Many Professional Athletes Would Be Well Served If They Learned To Say ‘No’

A number of factors can contribute to the financial problems – including bankruptcy – that plague many professional athletes. One of these factors is an inability of the athletes to say “no” to themselves, their family, and close friends.

Even though many professional athletes earn substantial monies, a significant percentage end up in serious economic binds. There are various reasons for this sorry state of affairs. High on the list is the fact that many professional athletes entrust their monies and, consequently, their financial affairs to either morally corrupt and/or technically incompetent professionals. Another reason millions of dollars end up “vanishing” is that a solid percentage of athletes have a very hard time with the whole concept of “No!”

“The careers of most professional athletes are limited. By the time they’re in their forties or earlier, their careers are over. Relatively few bring in serious money as sponsors. Very often, their earnings as professional athletes needs to grow and be there when they’re no longer playing,” explains Rick Flynn, managing partner of FFO Business Management & Family Office and author of The High-Functioning Single-Family Office. “Generally speaking, prudently investing a portion of their earnings is a wise move. However, it’s impossible to do so when there is no money to invest because the athletes are spending it or giving the money away.”

Unfortunately, excessive spending is characteristic of many athletes. This often takes the form of houses, cars, and bling. Many times, athletes buy impulsively. Something strikes their fancy, and the next moment they own it. In a similar vein, some athletes tend to be very magnanimous, which contributes to their economic free fall. They are very generous with their family and friends from giving them jobs – with limited if any responsibilities – to buying things like houses for them. These “altruistic” actions can readily and severely adversely impact the athletes’ financial lives.

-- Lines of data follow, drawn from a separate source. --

Computed values

Calculations on chalcopyrite CuBSe₂ (space group #122) with GLLB-SC yield a calculated VBM–CBM gap of 2.7 eV.
Calculations on HfTi₃C₂N₂ (space group #47) with GGA-PBEsol (remark: without LO-TO splitting) yield a highest-frequency Γ mode without LO–TO splitting of 719 cm⁻¹.
With r²SCAN, we obtain for Zn₈S₅Se₂Te (space group #156) ((0001) in-plane biaxial strain of -1.5%) a mean atomic volume of 21 A^3/atom.
With r2SCAN+D3(BJ)-ATM, we obtain for C6H5I2N (space group P212121) (+2% biaxial strain in the (010) plane, other dimensions held) a calculated VBM–CBM gap of 3.0 eV.
Calculations on Ag6SnSO8 (space group I41/amd) (-1% biaxial strain in the (110) plane) with r²SCAN yield an energy relative to the unstrained structure of 0.857 meV/atom and a mean biaxial stress (tension positive) of -0.795 GPa.
With PET-OMat-S (machine-learned potential), we obtain for MnTiCu (space group P4/nmm) a mean atomic volume of 14 A^3/atom.
With PET-MAD-S 1.6 (machine-learned potential), we obtain for Mg₃BN₃ (magnesium boron nitride) (space group #123) a compression modulus of 118 GPa.
With HSE06+BSE, we obtain for paraelectric lithium niobate a binding energy of the lowest Q = 0 exciton of 0.431 eV and a BSE refractive index at 589 nm of 2.532. Experimentally, LiNbO3 (R3c) has a refractive index of 2.3 (at 515 nm).
With DD-RSH-CAM, we obtain for hexachlorobenzene (C₆Cl₆) a calculated VBM–CBM gap of 6.5 eV.
Calculations on Zr₄C₂NO (space group #2) with GGA-PBEsol yield a mean atomic volume of 12 A^3/atom.
With SOGGA, we obtain for intermetallic Hf₂FeNi₉ (space group #123) a total magnetic moment per atom of 0.4 μ_B/atom.
With MACE-MPA-0 (machine-learned potential), we obtain for B₄As₃P (space group #215) a mean atomic volume of 13 A^3/atom.
Calculations on intermetallic W₃Ru₄Ti (space group #139) with HSE yield a calculated VBM–CBM gap of 0.0 eV.
With r²SCAN, we obtain for InCo2AsP (space group Fmm2) (on the lattice of MgCo2AsP) an average DOS within approximately ±0.2 eV of the Fermi level of 0.695 states/eV per atom.
With GGA-PBEsol, we obtain for yttrium copper hafnium nitride (YCuHf₂N₄) (space group #63) a lattice parameter a of 3.218 angstrom, a length of lattice vector b of 10.65 angstrom, a c-axis lattice parameter of 11.01 angstrom, a crystallographic density Dx of 9.957 g/cm³ and a nearest-neighbor distance averaged over all atoms of 2.075 angstrom.
With HSE06+D3(BJ), we obtain for NbPt₄Se₈Te₂ (space group #156) ((0001) in-plane biaxial strain of +0.8%) a calculated VBM–CBM gap of 0.0 eV.
With r²SCAN, we obtain for Nb3VO8 (space group Pmmm) (-2.4% uniaxial strain along [100]) an average DOS within approximately ±0.4 eV of the Fermi level of 0.375 states/eV per atom, a degree of spin polarisation around EF of 42.94 %, a largest local spin magnetic moment μ_spin of 1.939 μB, an energy relative to the unstrained structure of 5.123 meV/atom and a uniaxial stress (tension positive) of -5.508 GPa.
With GGA-PBEsol, we obtain for La₂Cu₄GeSb₃ (space group #115) an enthalpy of formation of -0.6 eV atom⁻¹.
With M06-SX, we obtain for Hg₂SiTe₄ (space group #1) (remark: doubtful: it includes the strain energy of another functional's geometry) an energy relative to the ordered I4̄ structure of 36.26 meV/atom.
Calculations on lithium calcium germanide (Li₂CaGe) (space group #225) with GGA-PBEsol yield an enthalpy of formation of -0.5 eV atom⁻¹.
Calculations on silver bismuth selenide (Ag₃BiSe₄) (space group #121) ((001) in-plane biaxial strain of +1.2%) with r²SCAN yield a lattice parameter a of 6.177 angstrom, a c-axis lattice parameter of 11.90 angstrom, a crystallographic density Dx of 6.205 g/cm³, a nearest-neighbor distance averaged over all atoms of 2.628 angstrom, a shortest Se–neighbor distance in the first coordination shell of 2.613 angstrom and a longest center-to-vertex distance in the Se coordination polyhedron of 2.716 angstrom.
Calculations on scandium nickel indium oxide (Sc₂NiInO₆) (space group #146) with r²SCAN yield a mean atomic volume of 11 A^3/atom.
Calculations on Nb₂O₅ (niobium pentoxide) (space group #62) with MGGAC (remark: doubtful) yield a hole effective mass (harmonic mean over directions) of 3.275 m_e.
With GGA-PBEsol, we obtain for intermetallic Mn₂Co₄AlSn (space group #166) a mean atomic volume of 12 A^3/atom.
Calculations on Fe2AgGa3 (space group P4/mmm) (spins ferromagnetic) with GGA-PBEsol yield a mean atomic volume of 13 A^3/atom.
With TM, we obtain for Pd2NiSn (space group P4/mmm) an enthalpy of formation of -0.4 eV atom⁻¹.
With r2SCAN+rVV10+SOC, we obtain for C₆H₁₈F₂N₂Pd (space group #12) a mean atomic volume of 7 A^3/atom.
Calculations on BaLuCuAlO₅ (space group #99) (using the BaLuCuFeO₅ cell parameters) with rSCAN yield an average DOS within approximately ±0.2 eV of the Fermi level of 0.086 states/eV per atom.
With PET-OMat-S (machine-learned potential), we obtain for potassium zinc cadmium arsenide (K₂ZnCdAs₂) (space group #115) a c44 of 9.97 GPa, a polycrystalline Poisson's ratio ν (Hill average) of 0.268, a longitudinal sound velocity vl (polycrystalline) of 3.163 km/s, an aggregate shear-wave velocity VS of 1.781 km/s and an elastic-constant Debye temperature TD of 196.5 K.
Calculations on sodium iron hafnium telluride (NaFeHfTe₄) (space group #8) with SevenNet-0 (machine-learned potential) yield a polycrystalline shear modulus in the Voigt-Reuss-Hill approximation of 9.36 GPa, an E_VRH of 25.07 GPa, a polycrystalline Poisson's ratio ν (Hill average) of 0.339, a longitudinal sound velocity vl (polycrystalline) of 2.433 km/s, an aggregate shear-wave velocity VS of 1.200 km/s and an elastic-constant Debye temperature TD of 132.1 K.
With SCAN, we obtain for alpha-tantalum hemicarbide ((101̄0) in-plane biaxial strain of -3%) (remark: doubtful) a mean Fermi speed of 4.438 10⁵ m/s.
Calculations on CaGeTe2 (space group P4/mmm) with PET-OMAD-S (machine-learned potential) yield an enthalpy of formation of -0.8 eV atom⁻¹.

“In working with professional athletes, we periodically need to help them understand the implications of their personal spending and their largess. By clearly explaining the consequences of their actions, we find that pretty much all of them recognize that changes need to be made. This might include a series of actions such as a resetting of priorities, development of budgets, or even a complete restructuring of their finances. One of the changes that professional athletes living beyond their means learn to make fairly quickly is how to say NO to themselves and to others,” says Flynn.